In GRASS 7 you can ./configure GRASS with:

 --with-opencl

You need a GPU with a proprietary driver with libOpenCL.so library and C header files to go along with it. On Linux, currently, only nVidia, AMD (ATI) and Intel meet this criteria.

The Intel Ivy Bridge HD4000 driver only supplies OpenCL multi-CPU core support for Linux. The same chip has a GPU driver for MS Windows and (probably) for Mac OSX. On Linux + Intel graphics you need a Xeon chip for driver GPU support currently.

Point --with-opencl-includes= to the directory above cl.h, and as long as libOpenCL.so is in the ldconfig search path you're ok (a symlink to /usr/local/lib might be needed).

On Mac OSX OpenCL support is now built in, and the framework should be automatically detected when you use --with-opencl in the ./configure options.

OpenCL allows to utilize any number of GPUs and CPUs at the same time, or to pick what's what's wanted from the available, but any way the code has to be designed for such selection specifically.

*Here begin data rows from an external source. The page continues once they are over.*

When the (11-20) facet of W6Mo (space group R-3) (17.9 Å film) is calculated with DFT-PBE, the mean distance to the closest neighbouring atom is 2.678 Å, the height difference between the highest and lowest nuclei in the film is 16.61 Å and the closest atom–atom distance is 2.518 Å.
We ran DFT-PBEsol on Na2Au (space group I4/mcm) and found that its length of lattice vector a is 7.280 Å and its lattice constant c is 5.559 Å. When it is measured, a = 7.4, c = 5.51 Å (CuAl2 type (C16)).
We ran PBE+D3(BJ) on the Vac_{Se}^{0} defect (next to 3 Mo) in MoWSe4 (space group P-6m2) (24-atom cell) and found that its mean radial displacement of the defect's first coordination shell (positive outward) is -0.045 Å and its largest host-atom relaxation distance is 0.055 Å.
We ran MACE-MPA-0 (machine-learned potential) on CaFe2P2 (space group I4/mmm) and found that its E_form is -0.85 eV per atom.
We ran DFT-PBEsol on wurtzite CdTe (space group P6_3mc) and found that its length of lattice vector a is 4.583 Å, its lattice constant c is 7.516 Å, its density is 5.831 g cm⁻³, its mean distance to the closest neighbouring atom is 2.809 Å and its avg. distance from Cd to its 4 NNs is 2.810 Å. In experiments on it, a = 4.57, c = 7.47 Å and the density is 5.9 g/cm³ (wurtzite, 300 K).
When Sn2GeSiO8 (space group Pm) is calculated with SevenNet-0 (machine-learned potential), the GH is 102.6 GPa and the Hill Young's modulus EH is 265.1 GPa.
We ran DFT-HSE06 on a slab cut parallel to the (010) plane of SrCaH4 (about 14 Å thick (on the ordered crystal's own axes)) and found that its conduction band minimum below the vacuum level is 1.00 eV.
When the (11-20) facet of CsAsF6 (space group R-3) (7.4 Å film) is calculated with DFT (LDA), the ionization potential (IP) is 9.58 eV.
When the Vac_{P}^{0} defect (site 6 of 6) in TaNbP2 (space group Cm) (36-atom cell) is calculated with DFT-r2SCAN, the mean radial displacement of the defect's first coordination shell (positive outward) is 0.016 Å and the largest host-atom relaxation distance is 0.053 Å.
When the (0001) facet of Pt2Ni (space group P-3m1) (6.5 Å film) is calculated with EAM (force field), the surface energy σ is 2.44 J m⁻².
We ran DFT-HSE06 on ferroelectric LiTaO3 and found that its computed band gap is 5.26 eV. Experiment gives LiTaO3 (R3c) a band gap of 4.7 eV.
We ran AM05 on Ag2LiZn (space group P4/mmm) (remark: doubtful) and found that its density of electronic states g(E) within roughly 0.4 eV on either side of the Fermi level is 0.310 states/eV per atom and its E_mix (ref. AgZn and AgLi, both Pm-3m) is -34.25 meV/atom.
We ran DFT-PBEsol on Si6CN7 (space group Pm) (middle pair) and found that its minimum C–C separation is 4.020 Å.
When the (110) surface of ScInN2 (space group P4/mmm) (6.8 Å film) is calculated with DFT-PBEsol, the mean distance to the closest neighbouring atom is 2.226 Å, the height difference between the highest and lowest nuclei in the film is 4.619 Å and the closest atom–atom distance is 2.172 Å.
We ran SevenNet-0 (machine-learned potential) on the (0 1 0) facet of double perovskite MgLa2TiO6 (5.6 Å film) and found that its surface energy σ is 0.91 J m⁻².
When Al3As2PO12 (space group C2) is calculated with DFT-PBE, the density is 2.926 g cm⁻³, the mean distance to the closest neighbouring atom is 1.667 Å, the length of lattice vector a is 8.800 Å, the b lattice parameter is 5.154 Å, the lattice constant c is 11.36 Å and the cell angle beta (conventional cell) is 90.34 deg.
We ran DFT-PBEsol on the (1 1 0) facet of cubic GaAs (16.3 Å film) and found that its ionization potential (IP) is 4.85 eV. Experimentally, it has an ionisation energy of 5.47 eV (single crystal, (110) face, cleaved surface, photoelectric yield spectra).
We ran rev-vdW-DF2 on the Ge_{Si}^{0} defect (site 1 of 4) in SnSi4C3Ge2 (space group P3m1) (30-atom cell) and found that its density of electronic states g(E) within roughly 0.4 eV on either side of the Fermi level is 0.172 states/eV per atom.
When a sheet of NbBiCl (space group P3m1) (4 layers) is calculated with rev-vdW-DF2 (remark: doubtful: the differences between the cells may be largely numerical noise or rounding), the density of electronic states g(E) within roughly 0.2 eV on either side of the Fermi level is 0.574 states/eV per atom.
We ran DFT (LDA) on the (100) surface of NbAsP (space group C2/m) (16.1 Å film) and found that its work function Φ is 4.83 eV.
We ran PBE0@PBE on the (1 1 0) facet of Rb2ClBr (space group P4/mmm) (14.5 Å film) and found that its computed band gap is 5.79 eV.
When the (10-10) facet of MnFeTe2 (space group P-3m1) (7.2 Å film) is calculated with DFT-PBE, the work function Φ is 4.49 eV.
When the (1 0 0) facet of HfO2 (space group P4_2/nmc) (9.0 Å film) is calculated with HSE06@PBE, the conduction band minimum below the vacuum level is 1.49 eV. Experimentally, HfO2 (phase not stated) has an electron affinity of 2.7 eV.
When Bi4Sb2Te9 (space group C2/m) is calculated with DFT (LDA) (remark: doubtful: it includes the strain energy of another functional's geometry), the E_form is -0.17 eV per atom.
When the (001) surface of stishovite (SiO2) (space group P42/mnm) (8.1 Å film) is calculated with r²SCAN+D4, the ionization potential (IP) is 7.20 eV. When SiO2 (amorphous) is measured, the ionisation energy is 9.4 eV.
We ran PBE+D3(BJ) on a free-standing 2D crystal of MnGaAlSe4 (space group R3m) (1 layer) (remark: doubtful) and found that its work function Φ is 3.70 eV.
We ran DFT-PBEsol on post-perovskite CaRhO3 and found that its density of electronic states g(E) within roughly 0.4 eV on either side of the Fermi level is 0.479 states/eV per atom, its spin polarisation near the Fermi level is -20.44 % and its maximum spin magnetic moment on a single atom is 0.545 Bohr magnetons.
When a neutral Zn-on-Sn antisite in ZnSnPAs (space group R3m) (28-atom cell) is calculated with DFT-PBE, the density of electronic states g(E) within roughly 0.4 eV on either side of the Fermi level is 0.218 states/eV per atom.
When the (10-10) facet of Ca2NH (space group P-3m1) (6.0 Å film) is calculated with HSE06@PBE, the computed minimum vertical band gap is 2.955 eV.
When the (11-20) facet of Ti2CN (space group R-3m) (4.5 Å film) is calculated with DFT-PBE, the density of electronic states g(E) within roughly 0.2 eV on either side of the Fermi level is 0.432 states/eV per atom.
We ran optB86b-vdW on the (0 1 0) facet of α-SnS (4.0 Å film) (remark: doubtful: it includes the strain energy of another functional's geometry) and found that its surface energy σ is 0.44 J m⁻².
When a neutral Li interstitial in CaO (space group I4/mmm) (under +3% of biaxial strain in the (001) plane, 32-atom cell, O-rich) is calculated with PBEsol+D3(BJ) (remark: doubtful: it includes the strain energy of another functional's geometry), the defect formation energy is 2.00 eV.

Calculated properties

Q: What does GGA-PBE give for CaNH in P4/nmm?
A: The E_f is -0.66 eV atom⁻¹.

Task: estimate the r2SCAN+rVV10 result for Tl2InReO6 in Fm-3m, cubic.
Answer: net spin moment 0.00 Bohr magnetons per atom

Q: What does r2SCAN+rVV10 give for Mn2Ni3Ge in P63/mmc, hexagonal?
A: The net spin moment is 0.00 Bohr magnetons per atom.

Q: What does HSE give for Au3ScCl6 in C2/m, monoclinic?
A: The calculated minimum direct energy gap is 2.97 eV.

Q: What does r²SCAN give for SrAu2O2 in I41/amd, tetragonal?
A: The atomic volume is 17.5 Å³ per atom.

Task: estimate the PBE linear response result for SrMnSi in P4/nmm (transition: Néel).
Answer: Weiss constant θ from linear-response J_ij -1170 K, energy width of the spin-wave dispersion from a linear-response (LR) calculation 97 meV and magnon velocity from linear response 21.4 km s⁻¹

Task: estimate the r²SCAN result for Cs3MgH5 in I4/mcm, tetragonal.
Answer: net spin moment 0.00 Bohr magnetons per atom

Task: estimate the r2SCAN+rVV10 result for ThMnPO in P4/nmm (species: H2O).
Answer: energy release (−ΔE) on reactive uptake of H2O 3.17 eV per molecule and first-step H2O uptake by mass 1.1 %

Task: estimate the r²SCAN result for MnPtZn in P63/mmc, hexagonal.
Answer: E_f -0.53 eV atom⁻¹

Task: estimate the r²SCAN result for CsFeSiO4 in F-43m, cubic.
Answer: atomic volume 18.6 Å³ per atom

Q: What does r2SCAN+rVV10 with independent particles and HSE06's gap, where absorption reaches 1 per μm give for Cs2Pb2O3 in R-3m, rhombohedral (gap: HSE06, wavelength: 589, thickness: 500)?
A: The absorption onset (α = 1 μm⁻¹) is 2.00 eV.

Q: What does GGA-PBE give for BaFe2O3Se in P-31m, trigonal?
A: The net spin moment is 0.00 Bohr magnetons per atom.

Q: What does r²SCAN give for CsF2 in I4/mmm?
A: The E_f is -2.05 eV atom⁻¹.

Q: What does HSE give for CsAgTiO3 in C2/c?
A: The E_f is -2.05 eV atom⁻¹.

Task: estimate the r²SCAN result for TiNi2Si2 in I4/mmm.
Answer: highest magnetic moment on any atom 0.12 μB, magnetization 0.07 T, unsigned degree of spin polarisation at E_F 15 % and FM stabilisation energy against the most favourable competing order 0.8 meV per magnetic atom

Q: What does DD-r2SCANH with spin-orbit coupling give for CsSnI3 in Pnma?
A: The excess of the smallest direct bandgap over the fundamental bandgap at the DD-r2SCANH level is 0.00 eV.

Q: What does HSE give for Ti2Br3F3 in Amm2, orthorhombic?
A: The calculated E_g is 2.39 eV.

Q: What does r²SCAN give for Mn5P3N8 in P1?
A: The highest magnetic moment on any atom is 3.87 μB and the magnetization is 0.00 T.

Task: estimate the HSE result for Li5Tl3Br12 in P1.
Answer: calculated E_g 2.37 eV

Q: What does r2SCAN+D4 give for C2N4Se2 in C2/m?
A: The density ρ is 3.05 g/cm^3 and the formation energy with respect to competing phases is 512 meV per atom.

Q: What does GGA-PBE give for LaO2 in Pa-3, cubic?
A: The E_f is -2.50 eV atom⁻¹.

Q: What does HSE give for CaVSiO5 in Cc, monoclinic?
A: The calculated E_g is 2.71 eV.

Q: What does GGA-PBEsol give for Rb3Sc2CrO6 in R-3m, rhombohedral?
A: The density ρ is 4.97 g/cm^3.

Task: estimate the r2SCAN+rVV10 result for NaTlS3 in Cmc21 (no spin).
Answer: atomic volume 23.6 Å³ per atom

Q: What does AFQMC on the volume (against r2SCAN+rVV10) give for titanium oxyfluoride in P4/mbm, tetragonal?
A: The ΔV/V (AFQMC − DFT) is 0.8 %.

Q: What does r2SCANh give for 2H-copper aluminum oxide?
A: The E_f is -2.33 eV atom⁻¹.

Q: What does r2SCAN+U give for CsAgMnF7 in P21/m?
A: The E_f is -2.38 eV atom⁻¹.

Task: estimate the GGA-PBE result for Na4MnAsCl3 in P4/nmm, tetragonal.
Answer: net spin moment 0.00 Bohr magnetons per atom

Task: estimate the r2SCAN+rVV10 result for KHf3Te6 in R-3, rhombohedral (treated as non-magnetic).
Answer: atomic volume 35.8 Å³ per atom

Task: estimate the GGA-PBE result for niobium nitride in R-3m, rhombohedral.
Answer: density ρ 8.16 g/cm^3, formation energy with respect to competing phases 125 meV per atom, E_coh 7.16 eV atom⁻¹ and electronic density of states at the Fermi level N(E_F) 0.46 per eV per atom
Experiment gives NbN (NaCl type, Fm-3m) a cohesive energy of 7.405 eV per atom. Experiment gives NbN (fcc, Fm-3m) a density of 8.4 g/cm³ (298 K).

Q: What does r²SCAN give for Os4Al5 in I4/mmm, tetragonal?
A: The density ρ is 12.18 g/cm^3, the formation energy with respect to competing phases is 30 meV per atom, the E_coh is 6.10 eV atom⁻¹ and the electronic density of states at the Fermi level N(E_F) is 0.51 per eV per atom.

Task: estimate the r²SCAN result for ZrPtP in P-6m2.
Answer: atomic volume 17.0 Å³ per atom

Currently r.sun is the first module with any OpenCL support (see here, although integration of Seth's work into svn-trunk is not yet complete.

Discussion

Comments from the mailing list concerning GRASS and GPU parallelization:

  • As I understand it, CUDA is 100% dependent on the closed-source binary driver from nVidia and works on their video cards alone. Which is fine for today for people with nVidia hardware using their binary video card driver. If nVidia decides in a couple of years to stop supporting CUDA, your old card, your specific OS or distro, your OS or distro version+cpu type, or if they go out of business or are bought/sold to another company who is not interested, any code based on it becomes useless. For this reason code written for an open platform such as OpenCL, even if less advanced, seems to have a brighter long-term future. -- HB
  • Support for double precision floating point values must be retained for calculations which deal with positional data (as sub-meter precision for lat/long exceeds single-precision floating poing). For elevation and radiometric data floating point precision may be enough.

Further reading

  • Steinbach, M., Hemmerling, R., 2011. Accelerating batch processing of spatial raster analysis using GPU. Computers & Geosciences. DOI
  • See the "Parallelization" category listing at the bottom of this page.

Modules of interest to be parallelized

The target version will be GRASS 7 (alias SVN trunk).

Notes:

    • r.resamp.stats, r.resamp.filter and r.series should be readily parallelisable, but I/O is likely to be the bottleneck.
    • r.series has the advantage that the I/O is also parallelisable.